Heber City Council discusses possible short-term rental changes
The Heber City Council is considering possible changes to its requirements for short-term rentals.
As it stands, the city requires a consent letter from the HOA for any short-term rental. The council is considering whether or not to remove that requirement.
The issue came to the council’s attention in part because of Tony Pericle, a man who operates his second home in Heber City as a short-term rental property.
Pericle advocated for the change at the meeting. He said he’s worked hard to make sure his guests are responsible and undisruptive.
“Removing the HOA requirement could provide a more balanced approach,” he said, “acknowledging the efforts of responsible property owners like myself.”

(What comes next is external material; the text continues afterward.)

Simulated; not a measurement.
{"formula": "CaCrTi(PO4)3", "space_group": "R3c", "property": "orbital make-up of the electronic states", "method": {"name": "r²SCAN+U (U = 1 eV on Cr and 1.4 eV on Ti), with Löwdin's projections of the states", "program": "our DFT code", "known_error": "In our tests on eleven compounds of Cr to Ni, VASP's U, which acts on other orbitals than our DFT code's, gave the d states 1 to 9 points more of the valence edge, in one made the lowest empty state another band's, and moved the d states' centre up by up to 0.4 eV and the anion's p down by up to 0.6 in the five where those were compared, while another choice of orbitals often changes a share by 10 to 60% of itself."}, "notes": ["Our DFT code projects the states on free atoms' orbitals, made orthogonal by Löwdin's method, and our own script averages over energy, so counts and shares are approximate.", "A shell's centre is the mean energy of the middle 80% of its filled states, over all its element's atoms, and its marks are the means around their 10% and 90% points. Its count includes its share of the bonds, so a formally empty shell has one too.", "What a shell has below the lowest energy that is counted, as in the 2s bands of N, O and F, is left out, so its count can be short.", "Energies are from the valence-band top, and states are counted down to −12 eV. A shell may have gaps between its marks, so its centre is a mean and needn't be a level. Weight in a distant band can pull a mark far out, and the centre too.", "The U lowers the filled states of the shell that it acts on and raises the empty ones, so these figures depend on its size.", "The shares of the highest filled and the lowest empty state are means over any states that are degenerate with them. Those within 0.3 eV can differ, since a flatter band nearby can outweigh that state.", "The rest of the states lies in shells that aren't named, such as most elements' outer s, or in no orbital, as between the atoms. Most metals' empty p shells aren't projected on, so their neighbours' counts and shares take in part of that weight.", "The empty d shell of Ca is projected on for the shares, and not for the counts.", "The d shell of Ca is wide enough to take in part of the neighbours' states, so its weight in the filled states can be too high.", "The remaining notes are on the crystal's structure and ground state.", "In our tests on oxides, the gap in r²SCAN with a U missed measured ones by 0.5 eV on average, and was about as often too wide as too narrow.", "r²SCAN+U can choose the wrong magnetic order, or give one to a crystal that really has none."], "structure": {"cell": {"a": 8.529, "c": 21.72}, "sites": [["Ca", "6a", 0, 0, 0.0003], ["Cr", "6a", 0, 0, 0.1437], ["Ti", "6a", 0, 0, 0.352], ["P", "18b", 0.0007, 0.2894, 0.2477], ["O", "18b", 0.017, 0.2014, 0.1898], ["O", "18b", 0.0289, 0.1894, 0.9145], ["O", "18b", 0.1523, 0.4719, 0.9733], ["O", "18b", 0.166, 0.4801, 0.2501]], "relaxed_in": "r²SCAN+U (U = 1 eV on Cr and 1.4 eV on Ti)", "starting_structure": "a calculated one from the Materials Project"}, "values": {"filled_shells": {"Cr 3d": {"electrons_per_atom": 4.0, "centre_eV": -2.13, "lower_mark_eV": -6.1, "upper_mark_eV": 0.0}, "Ti 3d": {"electrons_per_atom": 1.9, "centre_eV": -4.67, "lower_mark_eV": -7.9, "upper_mark_eV": -1.9}, "P 3p": {"electrons_per_atom": 1.0, "centre_eV": -5.78, "lower_mark_eV": -6.9, "upper_mark_eV": -2.9}, "O 2p": {"electrons_per_atom": 5.0, "centre_eV": -3.55, "lower_mark_eV": -7.1, "upper_mark_eV": -1.1}}, "shares_within_0.3_eV_of_the_valence_band_top_percent": {"Cr 3d": 51, "O 2p": 43, "P 3p": 1, "Ti 3d": 1, "the rest": 3}, "shares_within_0.3_eV_of_the_conduction_band_bottom_percent": {"Ti 3d": 81, "O 2p": 13, "P 3p": 2, "Cr 3d": 1, "the rest": 4}, "shares_of_the_highest_filled_state_percent": {"Cr 3d": 49, "O 2p": 46, "P 3p": 1, "the rest": 3}, "shares_of_the_lowest_empty_state_percent": {"Ti 3d": 82, "O 2p": 10, "P 3p": 1, "Ca 3d": 1, "the rest": 5}}, "ground_state": {"method": "r²SCAN+U", "program": "our DFT code", "energy_above_hull_meV_per_atom": 0, "magnetic_order": "antiferromagnetic"}, "run_times": {"this_property": ["Our DFT code, r²SCAN+U single point with density of states, 2 runs (36 atoms, 4×4×4 k-mesh, 8×8×8 k-mesh for the density of states, spin-polarised): 3.8 to 3.9 min each on 16 vCPUs (AMD EPYC).", "Of these, the runs added for the analysis of the shells (methods run: r²SCAN+U) used 62 vCPU-minutes.", "Of these, the runs added for the analysis of the band edges (methods run: r²SCAN+U) used 60 vCPU-minutes.", "A calculation may also rest on runs that weren't added for it."]}}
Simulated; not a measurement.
{"formula": "Sc2HfPt3Ge3", "space_group": "Amm2", "property": "relaxed structure and formation energy", "method": {"name": "r²SCAN", "program": "our DFT code", "known_error": "On alloys and other crystals with few anions or none in our tests, it missed measured formation enthalpies by 0.05 eV per atom and volumes by 1.5% on average. Its competing phases and elements may have used any of our builds. Put on one zero, their energies agreed within 0.13 meV per atom in nine of ten, but about one magnetic run in fifty ended in another state."}, "notes": ["A learned potential took the relaxation's first steps, and DFT finished it. No distortion of lower symmetry was looked for, except any that an order of spins or orbitals brings, so the crystal may be unstable against one.", "The values with spin–orbit coupling rest on a further run, with no atom moved. All the others leave it out. In our tests on six compounds, our DFT code and VASP differed by 0.01 eV per atom on average in the coupling's effect on the formation energy.", "The hull is built from a list of measured and predicted phases of these elements, in the same method. Most of those were relaxed by a learned potential and then loosely by DFT, which in a few left the potential's cell as it was.", "In our tests the cohesive energies of 22 transition metals missed by 0.4 eV per atom on average, and a compound carries its elements' errors in proportion.", "The states at the Fermi level are averaged over about 0.1 eV.", "A label such as Pt1 counts that element's sites, in the structure's order.", "The formation energy is relative to hcp Sc (ferromagnetic in r²SCAN, unlike the real metal; the moments lower that metal by about 40 meV per Sc atom), hcp Hf, fcc Pt and diamond Ge.", "Our list of phases has no other structure of this formula, so none was compared."], "structure": {"cell": {"a": 3.989, "b": 11.494, "c": 6.659}, "sites": [["Sc", "4d", 0, 0.2116, 0], ["Hf", "2a", 0, 0, 0.3631], ["Pt", "2b", 0.5, 0, 0.04], ["Pt", "4e", 0.5, 0.1278, 0.662], ["Ge", "2a", 0, 0, 0.7843], ["Ge", "4e", 0.5, 0.1663, 0.2895]], "relaxed_in": "r²SCAN", "before_relaxation": {"source": "a calculated one from the Open Quantum Materials Database", "space_group": "Amm2", "cell": {"a": 3.996, "b": 11.584, "c": 6.713}, "sites": [["Sc", "4d", 0, 0.2113, 0], ["Hf", "2a", 0, 0, 0.3657], ["Pt", "2b", 0.5, 0, 0.0436], ["Pt", "4e", 0.5, 0.1267, 0.6603], ["Ge", "2a", 0, 0, 0.7887], ["Ge", "4e", 0.5, 0.1674, 0.2889]]}}, "values": {"formation_energy_eV_per_atom": -1.037, "energy_above_hull_meV_per_atom": 85, "cohesive_energy_eV_per_atom": 5.83, "band_gap_eV": 0.0, "states_at_fermi_level_per_eV_per_atom": 0.59, "unenhanced_sommerfeld_coefficient_mJ_per_K2_per_mol_of_atoms": 1.4, "density_g_per_cm3": 11.65, "volume_Å3_per_atom": 16.96, "magnetic_order": "none", "formation_energy_with_spin_orbit_eV_per_atom": -1.024, "band_gap_with_spin_orbit_eV": 0.0, "states_at_fermi_level_with_spin_orbit_per_eV_per_atom": 0.58, "dimensions_of_bonding": 3, "is_polar": true, "nearest_neighbours_Å": {"Pt–Ge": 2.51, "Hf–Ge": 2.8, "Sc–Ge": 2.81}, "neighbours": {"Sc": "5 Ge (2 at 2.81 and 3 at 2.82 Å), 6 Pt (2 at 2.92 and 4 at 3.16 Å), 2 Hf at 3.43 and 3.44 Å and 2 Sc at 3.44 Å", "Hf": "5 Ge (1 at 2.80 and 4 at 2.81 Å), 6 Pt (2 at 2.93 and 4 at 3.18 Å) and 4 Sc (2 at 3.43 and 2 at 3.44 Å)", "Pt1": "4 Ge (2 at 2.53 and 2 at 2.62 Å), 2 Pt at 2.91 Å, 2 Hf at 2.93 Å and 4 Sc at 3.16 Å", "Pt2": "4 Ge (1 at 2.51, 1 at 2.52 and 2 at 2.61 Å), 2 Pt at 2.91 and 2.94 Å, 4 Sc (2 at 2.92 and 2 at 3.16 Å) and 2 Hf at 3.18 Å", "Ge1": "6 Pt (4 at 2.61 and 2 at 2.62 Å), 1 Hf at 2.80 Å and 2 Sc at 2.82 Å", "Ge2": "3 Pt (1 at 2.51, 1 at 2.52 and 1 at 2.53 Å), 2 Hf at 2.81 Å and 4 Sc (2 at 2.81 and 2 at 2.82 Å)"}, "shortest_distances_of_other_pairs_Å": {"Ge–Ge": 3.82, "Hf–Hf": 3.99}, "lowest_mixture_of_other_formulas": [{"formula": "ScPtGe", "space_group": "Pnma", "share_of_atoms": 0.667, "formation_energy_eV_per_atom": -1.149, "structure_is_from": "the Materials Project"}, {"formula": "HfPtGe", "space_group": "F-43m", "share_of_atoms": 0.333, "formation_energy_eV_per_atom": -1.07, "structure_is_by_analogy": true}], "energy_above_that_mixture_meV_per_atom": 85}, "notes_on_the_results": {"notes": ["No lower state came from starting with parallel spins."]}, "run_times": {"relaxation_and_ground_state": ["The learned potential PET-MAD, first guess at the structure, which DFT may not use (9 atoms): 13 s on 4 vCPUs (Intel Xeon).", "Our DFT code, r²SCAN single point, 5 runs (9 atoms): from 17 s (224 k-points, light settings) to 45 s (648 k-points) on 4 vCPUs, summing to 2.6 min.", "Our DFT code, r²SCAN relaxation (9 atoms, 240 k-points, 5 steps): 13 s on 16 vCPUs (Intel Xeon).", "Our DFT code, r²SCAN single point with band energies (9 atoms, 300 k-points, bands at 247 k-points): 9 s on 16 vCPUs (AMD EPYC).", "Our DFT code, r²SCAN single point with density of states (9 atoms, 150 k-points, 1,200-point k-mesh for the density of states): 20 s on 16 vCPUs (Intel Xeon).", "Our DFT code, r²SCAN+SOC single point with density of states (9 atoms, 150 k-points, 1,200-point k-mesh for the density of states): 37 s on 16 vCPUs (AMD EPYC).", "Together these used 32 vCPU-minutes."]}}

He said his rental technically isn’t allowed because the HOA in his neighborhood is defunct – but he rents it anyway because he’s done as much as he can.
But Councilmember Rachel Kahler said what he’s doing is basically illegal, even if he’s being responsible.
“So it’s kind of like we can speed as long as the police aren’t there,” she remarked.
She said she doesn’t want Heber to become a community of empty, expensive houses.
“As our community grows, more and more people are going to invest in our community with their dollars, but not their bodies,” she said. “The concern is that we become a community of empty homes, where visitors can come and enjoy our beautiful views, but we lose that in-person touch as we lose affordability with our housing.”
Other councilmembers argued the city can’t get involved in enforcing neighborhood rules, and it shouldn’t take away the rights of active HOAs.
“We don’t want the city wading into private disputes between homeowners and their HOAs,” Ryan Stack said. “On the other hand… I do think there are some changes we could make to bring better clarity.”
The council suggested overlay zones as a possible compromise, mapping where short-term rentals could be permitted and potentially getting input from HOAs. It will look into the zoning option early next year. Until the next discussion, an HOA consent letter remains as the requirement.